Sathyan
Second Unit
- Joined
- Jun 17, 2002
- Messages
- 298
I'll say this: if the record companies ever drop the prices of CD's to a regular everyday price of $10 (LP's average price in 1983: $8) and illegal downloading continues at the same pace I will then believe a lot of people are simply common thieves. So many say they download to "teach the recording industry a lesson" but if they continue when music is only ten bucks (for a disc that essentially lasts a lifetime) then they are simply two-faced jerks & all their clever rationalizing is just a cover for their shallowness & selfishness. That may sound all high and mighty, but there was no way I could phrase this so it sounded "nice"--some things are just plain wrong and can't be sugarcoated.$10 may still be too much. We'll have to see what the market will bear. Maybe the license fee needs to be separated from media purchase: "get the recording by any means, then go to the artists website and buy the license for $8"
Global prices will need to be implemented. It's the $25-30 import pop CD's that really tick me off.

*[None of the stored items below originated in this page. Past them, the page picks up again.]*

When TiNi3Al2 [P-3m1] is calculated with DFT-r2SCAN, the plasma frequency is 3.27 eV, the rms Fermi velocity is 3.05 ×10⁵ m/s, the resistivity times mean free path is 15.7 ×10⁻¹⁶ Ω m², the lowest plasma frequency is 3.18 eV, the highest plasma frequency is 3.32 eV and the resistivity times mean free path along best axis is 15.0 ×10⁻¹⁶ Ω m².

We ran DFT-r2SCAN on Re2P [Pnma] and found that its plasma frequency is 4.36 eV, its rms Fermi velocity is 4.93 ×10⁵ m/s, its resistivity times mean free path is 13.3 ×10⁻¹⁶ Ω m², its lowest plasma frequency is 3.84 eV, its highest plasma frequency is 4.70 eV and its resistivity times mean free path along best axis is 11.8 ×10⁻¹⁶ Ω m².

We ran r2SCAN+rVV10 on BaZnAs2 [I4/mmm] and found that its plasma frequency is 3.65 eV, its rms Fermi velocity is 9.87 ×10⁵ m/s, its resistivity times mean free path is 46.8 ×10⁻¹⁶ Ω m², its lowest plasma frequency is 0.24 eV, its highest plasma frequency is 4.46 eV and its resistivity times mean free path along best axis is 31.5 ×10⁻¹⁶ Ω m².

We ran DFT-r2SCAN on Sc4CoNi2Zn [R-3m] and found that its plasma frequency is 2.61 eV, its rms Fermi velocity is 2.78 ×10⁵ m/s, its resistivity times mean free path is 21.2 ×10⁻¹⁶ Ω m², its lowest plasma frequency is 2.00 eV, its highest plasma frequency is 2.87 eV and its resistivity times mean free path along best axis is 17.5 ×10⁻¹⁶ Ω m².

We ran DFT-r2SCAN on full-Heusler YPd2Pb and found that its plasma frequency is 5.16 eV, its rms Fermi velocity is 6.66 ×10⁵ m/s and its resistivity times mean free path is 13.2 ×10⁻¹⁶ Ω m².

When Ru3Pt5 [P4/mmm] is calculated with DFT-r2SCAN, the plasma frequency is 6.33 eV, the rms Fermi velocity is 4.42 ×10⁵ m/s, the resistivity times mean free path is 5.91 ×10⁻¹⁶ Ω m², the lowest plasma frequency is 4.74 eV, the highest plasma frequency is 6.99 eV and the resistivity times mean free path along best axis is 4.83 ×10⁻¹⁶ Ω m².

We ran DFT-r2SCAN on Fe14GaAl [Cmmm] and found that its plasma frequency is 5.10 eV, its rms Fermi velocity is 4.71 ×10⁵ m/s, its resistivity times mean free path is 11.0 ×10⁻¹⁶ Ω m², its lowest plasma frequency is 4.82 eV, its highest plasma frequency is 5.41 eV and its resistivity times mean free path along best axis is 9.19 ×10⁻¹⁶ Ω m².

We ran DFT-r2SCAN on SrCuGe [Imm2] and found that its plasma frequency is 3.03 eV, its rms Fermi velocity is 4.96 ×10⁵ m/s, its resistivity times mean free path is 30.1 ×10⁻¹⁶ Ω m², its lowest plasma frequency is 2.61 eV, its highest plasma frequency is 3.55 eV and its resistivity times mean free path along best axis is 18.4 ×10⁻¹⁶ Ω m².

When Y2Cr4Co3C3 [C2/c] is calculated with DFT-r2SCAN, the plasma frequency is 2.12 eV, the rms Fermi velocity is 1.99 ×10⁵ m/s, the resistivity times mean free path is 23.7 ×10⁻¹⁶ Ω m², the lowest plasma frequency is 1.55 eV, the highest plasma frequency is 2.50 eV and the resistivity times mean free path along best axis is 17.6 ×10⁻¹⁶ Ω m².

When Ca2Fe2CP2 [C2/m] is calculated with DFT-r2SCAN, the plasma frequency is 0.82 eV, the rms Fermi velocity is 1.47 ×10⁵ m/s, the resistivity times mean free path is 124 ×10⁻¹⁶ Ω m², the lowest plasma frequency is 0.46 eV, the highest plasma frequency is 1.03 eV and the resistivity times mean free path along best axis is 84.5 ×10⁻¹⁶ Ω m².

When HfZrGe4 [Amm2] is calculated with DFT-r2SCAN, the plasma frequency is 3.67 eV, the rms Fermi velocity is 5.87 ×10⁵ m/s, the resistivity times mean free path is 23.7 ×10⁻¹⁶ Ω m², the lowest plasma frequency is 2.28 eV, the highest plasma frequency is 4.24 eV and the resistivity times mean free path along best axis is 17.6 ×10⁻¹⁶ Ω m².

When Pd3Cu2As [Cmmm] is calculated with DFT-r2SCAN, the plasma frequency is 4.03 eV, the rms Fermi velocity is 4.38 ×10⁵ m/s, the resistivity times mean free path is 14.5 ×10⁻¹⁶ Ω m², the lowest plasma frequency is 3.57 eV, the highest plasma frequency is 4.37 eV and the resistivity times mean free path along best axis is 12.1 ×10⁻¹⁶ Ω m².

We ran DFT-r2SCAN on Sr7Ca5 [Cmmm] and found that its plasma frequency is 1.70 eV, its rms Fermi velocity is 3.76 ×10⁵ m/s, its resistivity times mean free path is 75.0 ×10⁻¹⁶ Ω m², its lowest plasma frequency is 1.59 eV, its highest plasma frequency is 1.75 eV and its resistivity times mean free path along best axis is 70.7 ×10⁻¹⁶ Ω m².

When Sr5Si3F [I4/mcm] is calculated with DFT-r2SCAN, the plasma frequency is 1.06 eV, the rms Fermi velocity is 1.68 ×10⁵ m/s, the resistivity times mean free path is 80.5 ×10⁻¹⁶ Ω m², the lowest plasma frequency is 0.97 eV, the highest plasma frequency is 1.23 eV and the resistivity times mean free path along best axis is 55.9 ×10⁻¹⁶ Ω m².

We ran DFT-r2SCAN on La2MoMnSi2C [Cm] and found that its plasma frequency is 1.36 eV, its rms Fermi velocity is 1.62 ×10⁵ m/s, its resistivity times mean free path is 45.4 ×10⁻¹⁶ Ω m², its lowest plasma frequency is 1.21 eV, its highest plasma frequency is 1.47 eV and its resistivity times mean free path along best axis is 41.1 ×10⁻¹⁶ Ω m².

When Ba4Sr3Mg [P4/mmm] is calculated with DFT-r2SCAN, the plasma frequency is 1.84 eV, the rms Fermi velocity is 3.11 ×10⁵ m/s, the resistivity times mean free path is 49.5 ×10⁻¹⁶ Ω m², the lowest plasma frequency is 1.09 eV, the highest plasma frequency is 2.12 eV and the resistivity times mean free path along best axis is 37.7 ×10⁻¹⁶ Ω m².

When SrLa4Sb5 [Immm] is calculated with r2SCAN+rVV10, the plasma frequency is 2.19 eV, the rms Fermi velocity is 3.48 ×10⁵ m/s, the resistivity times mean free path is 39.6 ×10⁻¹⁶ Ω m², the lowest plasma frequency is 1.83 eV, the highest plasma frequency is 2.36 eV and the resistivity times mean free path along best axis is 34.0 ×10⁻¹⁶ Ω m².

When RbLiAmO3 [Cmcm] is calculated with DFT-r2SCAN, the plasma frequency is 2.00 eV, the rms Fermi velocity is 3.04 ×10⁵ m/s, the resistivity times mean free path is 41.4 ×10⁻¹⁶ Ω m², the lowest plasma frequency is 0.13 eV, the highest plasma frequency is 2.98 eV and the resistivity times mean free path along best axis is 19.0 ×10⁻¹⁶ Ω m².

When MgAu2Ge [P2_1/m] is calculated with DFT-r2SCAN, the plasma frequency is 5.79 eV, the rms Fermi velocity is 8.81 ×10⁵ m/s, the resistivity times mean free path is 13.4 ×10⁻¹⁶ Ω m², the lowest plasma frequency is 5.10 eV, the highest plasma frequency is 6.38 eV and the resistivity times mean free path along best axis is 11.0 ×10⁻¹⁶ Ω m².

When Nb10Ge6C [P-31m] is calculated with DFT-r2SCAN, the plasma frequency is 3.32 eV, the rms Fermi velocity is 3.57 ×10⁵ m/s, the resistivity times mean free path is 16.8 ×10⁻¹⁶ Ω m², the lowest plasma frequency is 3.26 eV, the highest plasma frequency is 3.46 eV and the resistivity times mean free path along best axis is 16.0 ×10⁻¹⁶ Ω m².

We ran DFT-r2SCAN on Cu5Zn2Ge [I4/mmm] and found that its plasma frequency is 7.78 eV, its rms Fermi velocity is 10.8 ×10⁵ m/s, its resistivity times mean free path is 9.11 ×10⁻¹⁶ Ω m², its lowest plasma frequency is 7.72 eV, its highest plasma frequency is 7.81 eV and its resistivity times mean free path along best axis is 9.02 ×10⁻¹⁶ Ω m².

When Zr3Co2Ir [Cmmm] is calculated with DFT-r2SCAN, the plasma frequency is 4.31 eV, the rms Fermi velocity is 4.44 ×10⁵ m/s, the resistivity times mean free path is 12.7 ×10⁻¹⁶ Ω m², the lowest plasma frequency is 3.64 eV, the highest plasma frequency is 4.92 eV and the resistivity times mean free path along best axis is 9.84 ×10⁻¹⁶ Ω m².

We ran DFT-r2SCAN on CrNiIr2 [Pmmm] and found that its plasma frequency is 5.03 eV, its rms Fermi velocity is 3.38 ×10⁵ m/s, its resistivity times mean free path is 7.18 ×10⁻¹⁶ Ω m², its lowest plasma frequency is 4.30 eV, its highest plasma frequency is 5.67 eV and its resistivity times mean free path along best axis is 5.93 ×10⁻¹⁶ Ω m².

We ran DFT-r2SCAN on Fe2Ni8Sn [C2/m] and found that its plasma frequency is 4.87 eV, its rms Fermi velocity is 3.81 ×10⁵ m/s, its resistivity times mean free path is 11.3 ×10⁻¹⁶ Ω m², its lowest plasma frequency is 4.53 eV, its highest plasma frequency is 5.18 eV and its resistivity times mean free path along best axis is 9.48 ×10⁻¹⁶ Ω m².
DFT results

Crystal  Symmetry  System  Functional  Remark  Result  experiment
SrMg₂Ag₂Sn₂  #166  -  DFT-PBEsol  -  min. optical phonon freq. at Γ (imag. as negative) 47.42 cm-1  -
In₄AsP₃S₄  #8  -  DFT-HSE06  doubtful: it includes the strain energy of another functional's geometry  E_f -0.30 eV per atom  -
B₂S₂O₉  #5  nanosheet, layer number N = 1  r2SCAN+D3(BJ)  -  cleavage energy 0.21 J m-2  -
Fr₃TeSe  #143  substitutional Sb impurity at the Se site (SbSe), 1/6 substitution  TM  -  net spin magnetic moment per cell 1 Bohr magnetons; maximum site-projected spin moment 0.251 Bohr magnetons  -
LaCr₆S₈  #148  -  PBEsol+DMFT  -  largest long-lived d-shell local moment in the paramagnetic state 0.263 Bohr magnetons; largest equal-time local magnetic moment of any d shell 1.902 Bohr magnetons  -
Pt₂Cu₄Al₉  #146  substitutional Pb impurity at the Pt site (PbPt) (site 2 of 2), 1/4 substitution  DFT-r2SCAN  -  density of states within about 0.4 eV of the Fermi energy 0.262 states/eV per atom  -
SrInClBr₂(0 1 0) slab  #11  7.1 Å thick  DFT-HSE06  -  calculated band gap 4.19 eV  -
rocksalt gallium arsenide  -  -  DFT-HSE06  -  mean atomic volume 18.9 A^3/atom  GaAs (F-43m): volume = 22.59 Å³/atom (diffraction)
Cu₂GeS₃ (copper germanium sulfide)  #44  -  DFT-HSE06  doubtful  calculated E_g (direct) 0.646 eV  Cu2GeS3 (Cc): band gap = 1.59 eV (exciton photoluminescence)
γ2-Mn₅Al₈  -  substitutional Sb impurity at the Al site (SbAl) (next to 7 Al and 5 Mn), 1/16 substitution  DFT-HSE06  -  density of states within about 0.4 eV of the Fermi energy 0.358 states/eV per atom; spin polarization near the Fermi level -17.70 %; net spin magnetic moment per cell 32.8 Bohr magnetons; maximum site-projected spin moment 3.674 Bohr magnetons  -
La₂Zr₃Zn₂(112̄0) slab  #160  10.2 Å thick  DFT-r2SCAN  -  density of states within about 0.2 eV of the Fermi energy 1.073 states/eV per atom  -
W₂RuNi  #123  substitutional Cu impurity at the Ru site (CuRu), 1/8 substitution  DFT (LDA)  -  density of states within about 0.4 eV of the Fermi energy 0.639 states/eV per atom  -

But the real issue for me is this: When I buy a piece of audio hardware, if it I don't like it I can return it. I can't do that with software. So I'm supposed to make judgements based upon 30 sec. real audio super-compressed streams or the low-fi headphone setups in a record store. I've purchased far too many CD's which have low quality songs, bad recordings, bad mastering, excessive processing, etc. One should be able to return a CD which isn't up to your standards for quality or you don't like it for any reason and get a full refund. Failing that, "previewing" via MP3 or rental is needed. (There are some labels, Chesky, etc., which can be trusted to maintain quality.)